What does the forum thread on reality say on these points?
1. Which three people does Frank Apisa name as original advocates of the position Fresco advocates?
2. How long does fresco claim to have been "here"?
3. According to Setanta, what has the person who "does not suffer fools gladly" never offered?

# Text passage
++++++++

In many ways it was a blissful escape, immersing myself in the world of my protagonist helped me escape from the horrors of what was going on in reality. Even now, when writing the sequel, my protagonists life is almost as real as my own, and is very much part of my reality.
0 Replies
 
Frank Apisa
 
  1  
Reply Tue 6 Mar, 2012 07:04 am
As I mentioned earlier, this has been a chance to discuss something that seldom if ever comes up during my non-cyber conversations—and for that alone, I am happy it happened. It has been interesting; I've enjoyed it tremendously.

Something Setanta just mentioned about Fresco’s arguments is worth another repeat, although it has been mentioned several times already.

…he just offers ex cathedra statements and makes appeals to authority.

I cannot help but wonder if Fresco would be so anxious to advocate the position he does if the original advocates had not included people like Quine, Wittgenstein, and Rorty—but instead arose from the ruminations of white-clad people with names like Leo, Benedict, Alexander or Pius.

Frankly, the driving force of the thesis (that REALITY itself is contingent upon the agreement of humans) seems more like a proclamation of a pope than the hypotheses of philosophers or scientists. Popes, it seems to me, are more likely than philosophers and scientists to suppose humans are special and god-like…and that REALITY itself is subordinate to human whims.

I suspect if the original advocates of the (interesting) proposal had been a pope or an early Church father, we would not be having this conversation—and even if it had accidentally popped up, people like Fresco would be mocking it rather than be its champion.

I still thank Fresco and the others who feel he was closer to the truth than those of us who opposed his views—just as I thank those who were closer to this other side of the argument.

This was a special conversation, RL…thanks for starting it.
fresco
 
  1  
Reply Tue 6 Mar, 2012 09:52 am
@Frank Apisa,
Frank, on the ex cathedra point

I have been here for 10 years and if you examine my posting history you will find that I have not shifted much in position on "reality" and "existence" in that time. I make this point because I had never read Quine, Rorty or Heidegger etc at that time, and now I am just pleased to discover that they have been saying similar things to me ! Very Happy

BTW You could not have a clearer demonstration of an attempt to renogotiate social reality than Setanta's recent diatribe on "civility". I am encouraged to note that the distance you have travelled since the early days has involved a reassessment of response decorum.

I take on board JLN's point that I tend to over-estimate the audience, and I am aware that I do not suffer fools gladly. However, in my defence, I would point out that this is a philosophy thread, one of the major functions of philosophy being to question everyday assumptions. Such questioning is often prompted by what I jokingly call "the big brains" and they anchor their comments in "the literature". Participants on philosophy threads should therefore expect to be familiar with at least some of the literature if they want their contributions to be taken seriously from a philosophical point of view.
0 Replies
 
Setanta
 
  1  
Reply Tue 6 Mar, 2012 01:15 pm
JLN, tell me again about civility when he responds by saying he does not suffer fools gladly. He has never offered a logical defense of his position, but he is happy to characterize those who disagree with him as fools. Now there's civility for you.

++++++++

# Record extracts

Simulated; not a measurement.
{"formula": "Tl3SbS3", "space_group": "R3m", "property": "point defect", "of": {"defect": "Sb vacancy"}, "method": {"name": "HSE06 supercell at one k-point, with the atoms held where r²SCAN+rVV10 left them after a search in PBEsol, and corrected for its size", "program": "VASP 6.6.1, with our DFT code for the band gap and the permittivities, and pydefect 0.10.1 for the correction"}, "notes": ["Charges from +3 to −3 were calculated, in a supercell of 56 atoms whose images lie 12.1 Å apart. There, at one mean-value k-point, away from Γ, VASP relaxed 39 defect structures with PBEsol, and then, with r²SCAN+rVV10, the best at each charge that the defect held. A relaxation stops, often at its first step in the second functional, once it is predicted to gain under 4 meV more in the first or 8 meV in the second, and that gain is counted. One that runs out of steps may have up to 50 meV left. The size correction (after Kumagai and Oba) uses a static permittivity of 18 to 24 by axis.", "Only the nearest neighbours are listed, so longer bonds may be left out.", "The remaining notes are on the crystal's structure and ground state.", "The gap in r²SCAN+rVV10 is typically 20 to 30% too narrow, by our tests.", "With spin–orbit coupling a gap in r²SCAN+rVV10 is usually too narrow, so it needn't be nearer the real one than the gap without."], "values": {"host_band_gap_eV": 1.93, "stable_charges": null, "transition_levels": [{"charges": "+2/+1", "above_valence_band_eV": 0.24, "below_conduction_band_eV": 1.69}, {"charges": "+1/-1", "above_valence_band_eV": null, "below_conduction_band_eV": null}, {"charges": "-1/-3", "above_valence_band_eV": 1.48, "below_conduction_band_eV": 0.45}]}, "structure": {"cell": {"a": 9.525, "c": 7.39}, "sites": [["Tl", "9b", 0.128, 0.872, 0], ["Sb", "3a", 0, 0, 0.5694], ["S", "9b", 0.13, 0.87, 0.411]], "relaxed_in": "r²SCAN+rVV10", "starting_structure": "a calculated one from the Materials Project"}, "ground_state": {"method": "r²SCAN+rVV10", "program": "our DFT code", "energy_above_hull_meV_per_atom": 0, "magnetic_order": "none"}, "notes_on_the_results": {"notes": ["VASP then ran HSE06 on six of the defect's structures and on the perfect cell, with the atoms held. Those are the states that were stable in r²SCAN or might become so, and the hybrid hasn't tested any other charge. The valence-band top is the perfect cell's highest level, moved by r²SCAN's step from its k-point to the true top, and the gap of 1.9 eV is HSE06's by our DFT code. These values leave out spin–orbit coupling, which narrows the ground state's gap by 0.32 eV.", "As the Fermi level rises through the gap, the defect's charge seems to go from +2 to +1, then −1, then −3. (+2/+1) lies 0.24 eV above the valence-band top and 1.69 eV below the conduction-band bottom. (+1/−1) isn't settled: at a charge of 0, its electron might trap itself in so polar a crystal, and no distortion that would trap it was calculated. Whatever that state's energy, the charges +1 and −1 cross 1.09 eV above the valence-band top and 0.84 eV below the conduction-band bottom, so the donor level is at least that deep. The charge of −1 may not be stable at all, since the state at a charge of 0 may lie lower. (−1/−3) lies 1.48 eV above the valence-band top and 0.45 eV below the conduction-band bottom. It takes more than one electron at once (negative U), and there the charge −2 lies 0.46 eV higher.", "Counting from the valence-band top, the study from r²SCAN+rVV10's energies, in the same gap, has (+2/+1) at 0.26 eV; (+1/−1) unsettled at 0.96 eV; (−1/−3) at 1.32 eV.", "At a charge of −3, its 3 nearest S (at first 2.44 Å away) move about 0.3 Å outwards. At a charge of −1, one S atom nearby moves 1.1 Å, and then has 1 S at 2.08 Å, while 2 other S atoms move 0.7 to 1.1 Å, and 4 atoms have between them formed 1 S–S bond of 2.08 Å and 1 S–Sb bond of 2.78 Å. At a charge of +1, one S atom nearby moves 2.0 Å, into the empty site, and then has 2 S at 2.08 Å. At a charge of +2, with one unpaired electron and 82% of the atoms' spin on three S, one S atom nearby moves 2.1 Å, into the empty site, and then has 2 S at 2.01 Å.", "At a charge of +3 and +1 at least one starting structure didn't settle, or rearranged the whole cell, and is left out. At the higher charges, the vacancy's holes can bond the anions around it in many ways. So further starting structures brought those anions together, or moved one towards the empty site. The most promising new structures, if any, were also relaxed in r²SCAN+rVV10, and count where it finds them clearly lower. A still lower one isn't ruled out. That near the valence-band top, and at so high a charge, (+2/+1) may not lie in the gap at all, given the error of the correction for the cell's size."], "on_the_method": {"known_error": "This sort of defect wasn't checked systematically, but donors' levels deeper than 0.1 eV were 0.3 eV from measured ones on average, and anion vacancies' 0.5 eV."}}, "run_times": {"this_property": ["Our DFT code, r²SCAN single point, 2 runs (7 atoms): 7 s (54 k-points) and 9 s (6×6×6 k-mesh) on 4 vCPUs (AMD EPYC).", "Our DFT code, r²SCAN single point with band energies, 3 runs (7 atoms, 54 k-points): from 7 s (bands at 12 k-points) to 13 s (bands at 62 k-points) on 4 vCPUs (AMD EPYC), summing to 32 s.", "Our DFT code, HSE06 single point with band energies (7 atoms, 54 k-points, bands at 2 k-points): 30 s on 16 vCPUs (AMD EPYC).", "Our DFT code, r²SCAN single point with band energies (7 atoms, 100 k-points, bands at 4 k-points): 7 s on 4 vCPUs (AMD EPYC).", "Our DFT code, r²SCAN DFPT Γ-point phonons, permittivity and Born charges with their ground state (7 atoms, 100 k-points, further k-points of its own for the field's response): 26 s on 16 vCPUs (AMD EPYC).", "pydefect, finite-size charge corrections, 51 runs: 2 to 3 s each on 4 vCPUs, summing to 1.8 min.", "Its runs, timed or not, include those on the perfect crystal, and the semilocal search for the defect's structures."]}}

++++++++

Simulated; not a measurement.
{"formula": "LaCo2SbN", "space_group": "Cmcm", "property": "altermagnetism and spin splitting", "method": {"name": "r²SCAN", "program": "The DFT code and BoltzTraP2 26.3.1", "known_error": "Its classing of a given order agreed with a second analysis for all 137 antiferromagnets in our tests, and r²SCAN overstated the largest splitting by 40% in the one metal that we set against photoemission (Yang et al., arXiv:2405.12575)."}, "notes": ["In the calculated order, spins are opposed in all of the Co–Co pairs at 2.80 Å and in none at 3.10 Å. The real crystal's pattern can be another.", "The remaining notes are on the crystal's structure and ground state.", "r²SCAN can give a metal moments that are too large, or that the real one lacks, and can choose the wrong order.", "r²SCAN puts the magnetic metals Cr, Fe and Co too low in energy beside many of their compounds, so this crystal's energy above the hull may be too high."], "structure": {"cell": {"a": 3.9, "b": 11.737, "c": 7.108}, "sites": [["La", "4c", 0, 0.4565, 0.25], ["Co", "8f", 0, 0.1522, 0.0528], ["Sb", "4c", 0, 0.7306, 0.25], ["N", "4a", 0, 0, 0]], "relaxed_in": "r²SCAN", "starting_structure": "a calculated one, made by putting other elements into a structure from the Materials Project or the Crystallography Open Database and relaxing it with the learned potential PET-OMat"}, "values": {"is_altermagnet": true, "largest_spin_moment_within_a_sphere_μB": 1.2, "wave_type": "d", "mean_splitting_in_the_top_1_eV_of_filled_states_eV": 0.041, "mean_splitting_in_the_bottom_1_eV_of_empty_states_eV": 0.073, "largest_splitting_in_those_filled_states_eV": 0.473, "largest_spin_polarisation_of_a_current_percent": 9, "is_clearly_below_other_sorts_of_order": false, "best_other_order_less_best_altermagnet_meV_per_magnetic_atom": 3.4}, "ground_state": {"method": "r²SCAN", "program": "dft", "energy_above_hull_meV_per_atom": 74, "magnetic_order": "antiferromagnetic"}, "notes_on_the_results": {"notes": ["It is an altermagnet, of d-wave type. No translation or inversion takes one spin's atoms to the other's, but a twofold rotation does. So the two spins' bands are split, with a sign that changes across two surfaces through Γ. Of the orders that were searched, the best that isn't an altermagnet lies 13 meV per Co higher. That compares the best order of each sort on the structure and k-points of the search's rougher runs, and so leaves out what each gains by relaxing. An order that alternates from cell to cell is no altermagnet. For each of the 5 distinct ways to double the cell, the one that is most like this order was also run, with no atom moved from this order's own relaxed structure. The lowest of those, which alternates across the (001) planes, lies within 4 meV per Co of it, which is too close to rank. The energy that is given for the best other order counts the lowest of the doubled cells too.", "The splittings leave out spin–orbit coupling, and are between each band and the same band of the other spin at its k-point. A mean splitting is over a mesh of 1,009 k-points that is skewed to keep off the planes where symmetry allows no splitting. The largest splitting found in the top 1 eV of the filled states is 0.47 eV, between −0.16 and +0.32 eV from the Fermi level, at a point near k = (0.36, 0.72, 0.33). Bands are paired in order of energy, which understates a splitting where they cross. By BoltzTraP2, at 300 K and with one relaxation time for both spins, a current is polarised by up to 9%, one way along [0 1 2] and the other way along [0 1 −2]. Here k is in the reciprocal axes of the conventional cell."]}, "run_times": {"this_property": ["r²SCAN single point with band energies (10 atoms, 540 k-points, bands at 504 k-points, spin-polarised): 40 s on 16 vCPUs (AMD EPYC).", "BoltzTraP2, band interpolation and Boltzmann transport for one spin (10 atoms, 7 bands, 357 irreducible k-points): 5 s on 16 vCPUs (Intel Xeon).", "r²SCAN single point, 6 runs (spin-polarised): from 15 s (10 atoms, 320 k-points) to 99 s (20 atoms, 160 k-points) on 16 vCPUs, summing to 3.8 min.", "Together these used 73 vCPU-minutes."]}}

++++++++

# Solution for this exercise
1. Quine, Wittgenstein, and Rorty.
2. 10 years.
3. A logical defense of his position.